_WHAT YOU WILL DO_
Only the lines that include "thickness" should be copied from the data below.

[Stored data]
########

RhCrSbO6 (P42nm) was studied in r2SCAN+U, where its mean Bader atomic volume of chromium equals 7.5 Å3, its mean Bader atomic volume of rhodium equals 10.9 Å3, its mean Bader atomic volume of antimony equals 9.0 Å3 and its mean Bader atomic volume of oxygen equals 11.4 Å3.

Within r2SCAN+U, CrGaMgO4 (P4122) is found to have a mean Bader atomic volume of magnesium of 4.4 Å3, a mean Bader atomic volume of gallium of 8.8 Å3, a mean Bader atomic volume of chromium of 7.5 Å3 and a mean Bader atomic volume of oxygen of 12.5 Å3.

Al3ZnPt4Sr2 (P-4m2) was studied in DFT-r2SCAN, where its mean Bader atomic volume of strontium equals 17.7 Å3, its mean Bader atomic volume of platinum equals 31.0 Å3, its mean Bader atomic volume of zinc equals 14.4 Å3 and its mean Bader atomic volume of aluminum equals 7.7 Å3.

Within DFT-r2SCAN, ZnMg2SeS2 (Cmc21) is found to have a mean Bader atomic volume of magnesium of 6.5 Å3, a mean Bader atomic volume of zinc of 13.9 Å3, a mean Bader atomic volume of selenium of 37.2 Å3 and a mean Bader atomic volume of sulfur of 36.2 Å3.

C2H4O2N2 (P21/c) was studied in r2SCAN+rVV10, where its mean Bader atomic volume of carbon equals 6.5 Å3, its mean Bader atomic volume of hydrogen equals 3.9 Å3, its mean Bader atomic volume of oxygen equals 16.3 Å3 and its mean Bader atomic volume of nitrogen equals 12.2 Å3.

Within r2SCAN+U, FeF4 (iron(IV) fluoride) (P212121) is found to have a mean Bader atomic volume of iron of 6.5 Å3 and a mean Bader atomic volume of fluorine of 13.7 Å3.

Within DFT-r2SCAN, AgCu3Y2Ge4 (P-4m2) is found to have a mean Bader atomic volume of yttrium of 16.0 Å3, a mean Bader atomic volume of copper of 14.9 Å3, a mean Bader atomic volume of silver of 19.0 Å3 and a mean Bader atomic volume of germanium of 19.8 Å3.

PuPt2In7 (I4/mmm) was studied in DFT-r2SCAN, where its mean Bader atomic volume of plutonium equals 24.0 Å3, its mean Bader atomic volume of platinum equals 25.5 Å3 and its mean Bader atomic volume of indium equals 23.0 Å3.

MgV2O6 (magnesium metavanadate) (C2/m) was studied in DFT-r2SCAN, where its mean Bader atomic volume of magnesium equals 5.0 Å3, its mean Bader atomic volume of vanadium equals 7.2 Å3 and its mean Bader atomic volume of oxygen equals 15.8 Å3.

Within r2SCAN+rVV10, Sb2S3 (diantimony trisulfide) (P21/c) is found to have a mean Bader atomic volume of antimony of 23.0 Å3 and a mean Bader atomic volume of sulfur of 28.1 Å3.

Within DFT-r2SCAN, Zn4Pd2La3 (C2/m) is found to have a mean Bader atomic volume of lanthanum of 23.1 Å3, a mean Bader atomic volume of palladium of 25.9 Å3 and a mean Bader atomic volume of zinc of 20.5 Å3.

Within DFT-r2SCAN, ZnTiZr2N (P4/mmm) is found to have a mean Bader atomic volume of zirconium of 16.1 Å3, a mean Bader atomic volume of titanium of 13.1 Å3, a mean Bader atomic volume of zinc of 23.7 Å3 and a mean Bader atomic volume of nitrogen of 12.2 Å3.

########

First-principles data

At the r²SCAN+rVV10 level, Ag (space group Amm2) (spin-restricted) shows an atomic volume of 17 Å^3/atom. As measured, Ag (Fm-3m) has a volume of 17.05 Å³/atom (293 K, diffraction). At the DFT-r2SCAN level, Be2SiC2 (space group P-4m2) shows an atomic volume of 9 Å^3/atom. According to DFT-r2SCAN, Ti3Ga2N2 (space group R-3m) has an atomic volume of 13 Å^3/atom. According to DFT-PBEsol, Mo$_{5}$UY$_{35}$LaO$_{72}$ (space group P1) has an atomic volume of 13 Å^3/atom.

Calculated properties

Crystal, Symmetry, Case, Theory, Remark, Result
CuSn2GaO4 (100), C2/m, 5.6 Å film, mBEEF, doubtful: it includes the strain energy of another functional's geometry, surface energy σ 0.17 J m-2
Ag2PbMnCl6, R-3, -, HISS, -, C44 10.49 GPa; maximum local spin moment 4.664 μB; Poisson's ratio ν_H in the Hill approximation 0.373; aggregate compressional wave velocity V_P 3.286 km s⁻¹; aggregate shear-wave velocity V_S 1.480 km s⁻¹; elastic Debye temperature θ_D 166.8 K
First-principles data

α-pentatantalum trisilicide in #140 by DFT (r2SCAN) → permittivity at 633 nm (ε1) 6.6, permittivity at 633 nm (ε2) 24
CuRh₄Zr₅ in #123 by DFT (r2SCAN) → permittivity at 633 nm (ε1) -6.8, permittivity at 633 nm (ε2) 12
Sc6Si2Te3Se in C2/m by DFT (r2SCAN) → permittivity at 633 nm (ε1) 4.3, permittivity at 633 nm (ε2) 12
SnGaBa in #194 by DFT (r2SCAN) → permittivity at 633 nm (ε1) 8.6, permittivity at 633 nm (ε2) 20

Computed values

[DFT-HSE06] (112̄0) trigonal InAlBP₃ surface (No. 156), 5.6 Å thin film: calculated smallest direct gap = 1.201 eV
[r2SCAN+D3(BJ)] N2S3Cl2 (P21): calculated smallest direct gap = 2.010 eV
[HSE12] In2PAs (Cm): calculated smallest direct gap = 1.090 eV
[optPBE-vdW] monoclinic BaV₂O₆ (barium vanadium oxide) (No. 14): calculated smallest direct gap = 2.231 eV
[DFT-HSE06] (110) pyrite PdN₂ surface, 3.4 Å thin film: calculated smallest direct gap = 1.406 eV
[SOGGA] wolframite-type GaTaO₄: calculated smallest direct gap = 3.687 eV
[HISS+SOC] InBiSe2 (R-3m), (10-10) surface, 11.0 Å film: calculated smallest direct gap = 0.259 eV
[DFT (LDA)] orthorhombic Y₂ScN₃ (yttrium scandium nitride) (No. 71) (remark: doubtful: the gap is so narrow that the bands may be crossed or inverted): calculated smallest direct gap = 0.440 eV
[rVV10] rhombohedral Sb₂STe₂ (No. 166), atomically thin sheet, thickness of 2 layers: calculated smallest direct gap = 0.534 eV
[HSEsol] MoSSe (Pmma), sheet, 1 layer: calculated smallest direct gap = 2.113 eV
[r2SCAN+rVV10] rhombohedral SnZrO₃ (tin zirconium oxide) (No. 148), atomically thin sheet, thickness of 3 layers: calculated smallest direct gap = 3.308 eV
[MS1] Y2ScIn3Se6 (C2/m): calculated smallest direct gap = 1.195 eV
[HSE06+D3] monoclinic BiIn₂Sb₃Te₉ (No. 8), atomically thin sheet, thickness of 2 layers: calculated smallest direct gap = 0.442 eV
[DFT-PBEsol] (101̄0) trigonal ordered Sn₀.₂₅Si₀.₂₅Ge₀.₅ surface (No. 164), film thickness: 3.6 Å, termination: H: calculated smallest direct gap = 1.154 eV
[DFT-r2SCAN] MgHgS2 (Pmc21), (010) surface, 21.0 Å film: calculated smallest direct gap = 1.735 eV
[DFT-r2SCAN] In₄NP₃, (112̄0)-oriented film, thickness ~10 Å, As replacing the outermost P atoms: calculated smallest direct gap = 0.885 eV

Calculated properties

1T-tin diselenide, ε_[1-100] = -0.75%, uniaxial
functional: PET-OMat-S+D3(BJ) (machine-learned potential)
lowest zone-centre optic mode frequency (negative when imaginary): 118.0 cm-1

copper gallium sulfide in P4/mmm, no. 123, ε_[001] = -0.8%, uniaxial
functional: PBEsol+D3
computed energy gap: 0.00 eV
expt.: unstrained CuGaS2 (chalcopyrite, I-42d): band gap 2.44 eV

########

_FINISHED EXERCISE_
[rVV10] rhombohedral Sb₂STe₂ (No. 166), atomically thin sheet, thickness of 2 layers: calculated smallest direct gap = 0.534 eV
[r2SCAN+rVV10] rhombohedral SnZrO₃ (tin zirconium oxide) (No. 148), atomically thin sheet, thickness of 3 layers: calculated smallest direct gap = 3.308 eV
[HSE06+D3] monoclinic BiIn₂Sb₃Te₉ (No. 8), atomically thin sheet, thickness of 2 layers: calculated smallest direct gap = 0.442 eV
[DFT-PBEsol] (101̄0) trigonal ordered Sn₀.₂₅Si₀.₂₅Ge₀.₅ surface (No. 164), film thickness: 3.6 Å, termination: H: calculated smallest direct gap = 1.154 eV
[DFT-r2SCAN] In₄NP₃, (112̄0)-oriented film, thickness ~10 Å, As replacing the outermost P atoms: calculated smallest direct gap = 0.885 eV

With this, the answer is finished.